An Introduction to Couplings
A coupling is a mechanical device used to transmit power or torque from one shaft to another. Their other uses include connecting separately-manufactured components, providing flexibility while transmitting power, providing overload protection, and reducing transmission shock loads from one shaft to another. While there are many types of couplings, we will discuss the six most common: muff/sleeve couplings, split muff couplings, flange couplings, bush pin flexible couplings, gear couplings, and fluid couplings.
Muff/sleeve couplings are simply a hollow cylinder or pipe. They are manufactured based on the diameter of the shaft so that it will fit into the sleeve. The driving and driven shafts are then inserted into the sleeve and held in place through the two threaded holes in the sleeve and shaft. These couplings are easy to manufacture due to the low number of parts. They are used in light- to medium-duty applications where shafts do not require alignment.
In the split muff coupling, the sleeve is split into two parts rather than being a single component. They are semi-cylindrical and fit over the shaft. Similar to muff/sleeve couplings, they feature threaded holes allowing the shafts to be joined with steel bolts or studs. The defining feature of these couplings is their ability to be assembled and disassembled without changing the position of the shaft. They are used in medium- to heavy-duty loads at moderate speeds.
Flange couplings are similar to sleeve couplings, but feature flanges on both sides of the two sleeves. Both flanges have threaded holes which are used to join with nuts and bolts. To prevent slipping, there is also a key section on the hub and shafts. A tapered key is used in these couplings to ensure the hub doesn’t loosen up or move from the shaft. Flange couplings are used for medium & heavy-duty applications.
Bush pin flexible couplings are, in many ways, an upgraded version of the flange coupling. The main difference between the two is the bush pin flexible couplings’ use of rubber bushings. These bushings are designed to allow studs or bolts to perfectly fit inside the provided holes. The primary advantage of these couplings is that they can be used in slightly misaligned shafts as the rubber bushings provide added flexibility in addition to shock and vibration absorption. Couplings of this type are ideal for use in applications where there is angular, parallel, or axial misalignment. They are most often found in medium-duty applications in electric motors and machines.
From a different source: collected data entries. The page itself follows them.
Si-Sr-Mg-Ti-O-N glass (cation ratio Si:Sr:Mg:Ti = 62:19:14:5, N/(N+O) = 0.23) | ML-r²SCAN (remark: a learned potential made the glass) | formation energy per atom: -2.6 eV atom⁻¹
HoOBr (Pmmn), calculated at 300 K | ML-r²SCAN | phonon thermal conductivity of the isotopically pure crystal: 4 W/m-K
Ag3Pd (111) (Pm-3m) | ML-PBEsol | surface energy: 1.2 J m⁻²
AgMg(110)/TaN-terminated ε-TaN-structured TaN(0001) interface | ML-r2SCAN+rVV10 (remark: this method failed a lab check) | ideal work of separation (W_sep): 2.1 J m⁻²
NbPbF6 (110) (P-1), from the bulk band edges | ML-HSE06 | ionization energy: 5.5 eV
Mg3SrCl8 (R-3m) | ML-r2SCAN+rVV10 | effective mass of holes: 2.4 mₑ
MnBaCl4 (I41/amd) | ML-r2SCAN+U | ΔE_f: -2.3 eV atom⁻¹
Sn2MgSc (R-3) | ML-PBEsol+SOC | bulk resistivity at room temperature: 43 μΩ·cm
(Al2O3)0.45(TiO2)0.473(La2O3)0.076 glass | ML-r2SCAN with HSE06's shift (remark: a learned potential made the glass; this method failed a lab check) | estimated optical gap E_opt from Tauc extrapolation: 4.4 eV
Fm-3m SrO(100)/I4/mmm Na2HgO2(001) heterojunction | ML-r2SCAN+rVV10 with HSE06 band edges | valence band lineup (film measured from the substrate): 0.2 eV
amorphous Ge27Ga27Te33Se13 | ML-r2SCAN+rVV10 (remark: a learned potential made the glass) | formation energy per atom: -0.2 eV atom⁻¹
NaCd3Cl8 (C2/m) | ML-HSE06 | estimated band gap E_g: 0.2 eV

1. Cs2UI4Br2 in P-1, Cs migration by the vacancy mechanism, charge: 2, path: the easiest: ML-HSE06 on a learned potential's paths activation energy for migration 0.55 eV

Estimates, from a fitted model

For each compound: ML-estimated out-of-plane lattice constant [nm]; ML-estimated heat of formation [eV/atom]
Li1 Mg1 Nd1 P2 [P-3m1] = 0.724, -1.21
Ba2 Cl1 Co1 O3 [P4/nmm] = 1.699, -2.45
Ca3 Cl2 In2 O5 [I4/mmm] = 2.084, -2.61
TlGdO2 [R-3m] = 2.025, -2.56
F6 Ni1 Rb1 [R-3] = 0.894, -1.83
Br6 Cs2 Li1 Sc1 [R-3m] = 1.622, -2.08
HfZn2P2 [P-3m1] = 1.067, -0.72
Pr1 Sc2 Si2 [I4/mmm] = 0.962, -0.86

According to ML-r2SCAN+rVV10, Se<sub>0.53</sub>Ge<sub>0.28</sub>Al<sub>0.19</sub> glass (remark: a learned potential made the glass) has an energy of formation from the elements of -0.47 eV/atom.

Properties predicted by machine learning for real and hypothetical materials (not calculations):

ML-r2SCAN run on LaAl8PSeO12 [Cmcm] finished: mean electron effective mass = 1.1 electron masses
Properties predicted by machine learning for known or invented materials (not calculations):

Lu on a-HfSiO4, interfacial oxygen 4.5 nm⁻²
functional: ML-r2SCAN
remark: a learned potential made the glass
work of separation W_sep without relaxation: 3.44 J m-2

Ru3Mo on amorphous HfO2
functional: ML-r2SCAN
remark: a learned potential made the glass
work of separation W_sep without relaxation: 2.21 J m-2

Co3Pt on a-HfO2, interfacial oxygen 4.5 nm⁻²
functional: ML-r2SCAN
remark: a learned potential made the glass
work of separation W_sep without relaxation: 2.55 J m-2

Fe3Ti on a-HfO2
functional: ML-r2SCAN
remark: a learned potential made the glass
work of separation W_sep without relaxation: 3.20 J m-2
Estimates, from a fitted model

For each compound: ML-estimated energy gap [eV]; ML-estimated volume per atom V₀ [Å³ per atom]; ML-estimated total thermal conductivity [W/(m K)]; ML-estimated high-frequency dielectric constant
Sr3PN: 1.3 25.3 2.1 7.3
CsLi2BiS3: 2.1 25.4 0.60 5.1
Cs2Zn2S3: 4.0 28.3 0.9 4.08
Ba3Y2(NbS4)4: 1.7 23.7 0.73 7.5
AlCuHg2O4: 1.8 13.54 2.9 5.5
NaBi3O5: 2.7 16.78 1.4 4.94
NaAg5S3: 1.2 20.1 0.30 7.3
Ge(WO3)2: 1.0 10.75 7.4 6.4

NbGdSr2O6 [Pm, #6] was studied in ML-DFT (r2SCAN), where its F_vib(1000 K) equals -276 meV atom⁻¹.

| Formula | Space group | System | Theory | Remark | Result |
|---|---|---|---|---|---|
| In2Sr5Se2S6 | P-3m1 | - | ML-r2SCAN shifted to the HSE06 gap+SOC | - | theoretical maximum power conversion efficiency of a 0.5 μm thick solar cell from direct absorption 15.2 % |
| ZnCu3SrSi | P6/mmm | - | ML-r²SCAN | - | tensile modulus 106 GPa |
| CaSi3Ag2As4S14 | P2/c | Fe_{Si} defect | ML-r2SCAN with HSE06 band edges | further charges may be stable | (0/-) defect level below the bottom of the conduction band 2.08 eV |
| Na2KSbO2S2 | C2 | - | ML-r²SCAN | - | splitting of the top two valence bands 0.113 eV |
| Al5AgS8 | P-4 | - | ML-r2SCAN and HSE06 | - | frequency of the highest polar LO mode 537 cm^-1 |
| AlNi2Ca | Pmma | V_{Ni}[0] defect, in the nickel-rich limit | ML-r²SCAN | - | ΔE_f without atomic relaxation 1.16 eV |
| VTa7Hf8As2C8N2 | C2 | - | ML-r²SCAN | - | resistivity × MFP, worst axis 55 ×10⁻¹⁶ Ω m² |
| Be3Nb2Si | Fmmm | - | ML-r²SCAN | - | DOS at E_F 0.162 per eV per atom |
| Tc4Zr3U | Pmmm | - | ML-r²SCAN | - | Im(ε) at 633 nm 24.4 |
| AgNi2S3 | P-3m1 | at 300 K | ML-r²SCAN | - | frequency at 50% cumulative lattice thermal conductivity 73.5 cm^-1 |
| AlZrMgLa3 | P-3m1 | - | ML-r²SCAN | - | modulus of hydrostatic compression 43 GPa |
| Ti2OS3 | R-3m | - | ML-r2SCAN+rVV10 | - | second-order elastic constant C11 157 GPa |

Crystal & Functional & Remark & Schottky barrier to the conduction band [eV] \\
\hline
W2B on 4H-SiC(0001) & ML-r2SCAN with HSE06 band edges & this method failed a lab check & 1.23 \\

ML-r²SCAN gives intermetallic Gd3NbSnPd3 in Pm-3m an absolute value of the spin polarization at E_F of 1 %. ML-r2SCAN shifted to the HSE06 gap predicts that rubidium uranium fluoride (Rb2UF8) in I4/mmm has an index of refraction for c-polarized light (589 nm) of 1.6.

# A fitted model's guesses for real and hypothetical materials (not simulated directly)

SnAl3Ir4Y2 (space group P-4m2, #115) was studied in ML-r²SCAN, where its interband contribution to ε2 at 2 eV equals 19.4.
Ga2Ni9Hf (space group P4/mmm, #123) was studied in ML-r²SCAN, where its interband contribution to ε2 at 2 eV equals 27.2.
Within ML-r²SCAN, ZnPd6Zr (space group R3m, #160) is found to have an interband contribution to ε2 at 2 eV of 28.0.
Within ML-r²SCAN, Cu5IrY6 (space group P6/mmm, #191) is found to have an interband contribution to ε2 at 2 eV of 9.7.
Within ML-r²SCAN, Pt7Pd12Sn2Zn9Mg6 (space group P4_2/mcm, #132) is found to have an interband contribution to ε2 at 2 eV of 13.1.
Within ML-r²SCAN, SnIr2Pd3Y3 (space group Amm2, #38) is found to have an interband contribution to ε2 at 2 eV of 16.9.
Within ML-r²SCAN, MgSc3N (space group Pm-3m, #221) is found to have an interband contribution to ε2 at 2 eV of 15.2.
Within ML-r2SCAN+rVV10, Ca2SbAs (space group P4/mmm, #123) is found to have an interband contribution to ε2 at 2 eV of 2.16.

Output of a DFT surrogate for materials that may not exist (not calculations):

ML-r²SCAN with HSE06 band edges run on Co2GeS3 (Cc), cobalt interstitial, at the chemical potential limit most favorable to the defect (remark: further charges may be stable) finished: formation energy with Fermi level in mid gap = 1.70 eV
ML-r²SCAN+rVV10 with HSE06 band edges run on Be2SnGeP4 (P-4m2), V on Be's site, in the growth that favours it most (remark: further charges may be stable) finished: formation energy with Fermi level in mid gap = 1.52 eV
ML-r²SCAN with HSE06 band edges run on Ga3AlP4 (P-43m), Fe on Al's site, in the growth that favours it most (remark: further charges may be stable) finished: formation energy with Fermi level in mid gap = 1.35 eV
ML-r²SCAN with HSE06 band edges run on Hf2Ag3Si3P6 (I-43m), oxygen-on-phosphorus substitution, at the chemical potential limit most favorable to the defect (remark: further charges may be stable) finished: formation energy with Fermi level in mid gap = 2.52 eV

PbCo(PO₄)₂ in #109 by ML-r²SCAN+U and HSE06 -> largest longitudinal e 0.6 C/m²
Ca₆Zn₅AgAu₇ in #67 by ML-r²SCAN -> density 8.4 g/cm³
RbNa2AlAgH7 in R3m by ML-HSE -> predicted band gap with spin-orbit coupling 3.3 eV
Ba₁₁Ge₄O₁₈S in #139 by ML-r²SCAN shifted to the HSE06 gap -> refractive index at 589 nm (along c) 1.9
Rb2Y2PaSe6 in C2/m by ML-r²SCAN with spin–orbit coupling -> conduction spin splitting 0 meV
PbMnRhO₆ in #163 by ML-r²SCAN -> mean field temperature 335 K
Lu2WO6 in P321, neutral O vacancy by ML-r²SCAN -> change of the net moment by a vacancy 0.01 μB
GaTaNi₆ in #187 by ML-r²SCAN -> interband ε2 (0.5 eV) 38
Sr₆ScAl(BO₃)₆ in #148 by ML-r²SCAN -> hole Frohlich coupling 13
Si₀.₇₅La₀.₁₃B₀.₁₂O₁.₁₆₃N₀.₄₇₅ glass by ML-r²SCAN+rVV10 (remark: a learned potential made the glass) -> mean bond length 1.83 Å
ZnSnW2S8 in Pmmn by ML-r²SCAN+rVV10 -> volume 23 Å³ per atom
La₇YMgGa₃₂Au₇ in #6 by ML-r²SCAN -> colour CIELAB (L*) 83
La₇Zr₁₀BAu₄ in #129 by ML-r²SCAN -> Debye temperature 220 K
NbIrFe in #15 by ML-r²SCAN -> longitudinal sound speed 5.2 km/s
Ba₂Al₇Sn in #115 by ML-r²SCAN -> interband ε2 (0.5 eV) 34
RaTiSeF₄ in #57, (101) face by ML-r²SCAN -> tensile surface stress averaged over directions 0.3 N/m
Ag2OsBr4F2 in C2/m by ML-r²SCAN+rVV10 -> electron density of states mass 13 m_e
La₆NbO₁₂ in #148 by ML-r²SCAN -> vibrational free energy (200 K) 33 meV/atom
Ba₂TlSbS₆ in #14 by ML-r²SCAN+rVV10 shifted to the HSE06 gap -> refractive index at long wavelengths 2.9
LaYO3 in R-3c, neutral O vacancy, O-rich by ML-r²SCAN -> change of net moment 0.0 μB
Co7Ge in Fm-3m by ML-r²SCAN -> cohesive energy 4.6 eV/atom
Pr₂Ti₃O₉ in #165 by ML-r²SCAN with spin–orbit coupling -> conduction spin splitting coefficient α 0.000 eV Å
Sr₂InAgAs in #123 by ML-r²SCAN -> reflectance (450 nm) 40 %
RbGdCaSe3 in Cmcm by ML-r²SCAN+rVV10 -> vibrational free energy (100 K) 16 meV/atom
RbHg5Br11 in C2/m by ML-r²SCAN with spin–orbit coupling -> valence spin splitting coefficient α 0.000 eV Å
Sm₃Ni₃Bi₄ in #220 by ML-r²SCAN+rVV10 -> elastic constant (C44) 38 GPa
KPuSnS3 in P21/m by ML-r²SCAN+rVV10 -> distance to the next conduction band of its spin 0.0 eV
PaH₂I₂ in #166 by ML-r²SCAN+rVV10 -> cohesive energy 3.7 eV/atom
Sc₄Ni₂C in #227 by ML-r²SCAN -> universal anisotropy index 0.08
RhGa3 in Cmcm by ML-r²SCAN -> interband ε2 (0.75 eV) 34
LaCu3Cr in Cm by ML-r²SCAN -> interband ε2 (0.5 eV) 68
Ge2In2S5 in P1, at 300 K by ML-r²SCAN+rVV10 -> frequency below which heat is carried (50%) 30 cm-1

Another modified version of the flange coupling is the gear coupling. In gear couplings, the flange and hub are different parts instead of a single component like in flange couplings. Hubs are externally splined but are thick enough to be considered teeth. They also have internal teeth and a gear ratio of 1:1. Gear couplings are ideal for use in heavy-duty applications where the requirement of torque transmission is high.
Finally, the fluid coupling is a coupling consisting of two parts: a pump and a turbine. Both of these feature internal blades mounted at a certain angle. The pump is mounted on the end of the driving shaft while the turbine is on the driven shaft. Fluid couplings operate thusly: the fluid enters into the pump through its center, causing the drive shaft to rotate and push the fluid out. The design of the coupling then diverts the fluid into the turbine to rotate the blades. When a reactor is included between the pump and turbine, the device becomes a torque converter. Fluid couplings are most commonly used in marine and industrial applications to control the start-up of power transmissions.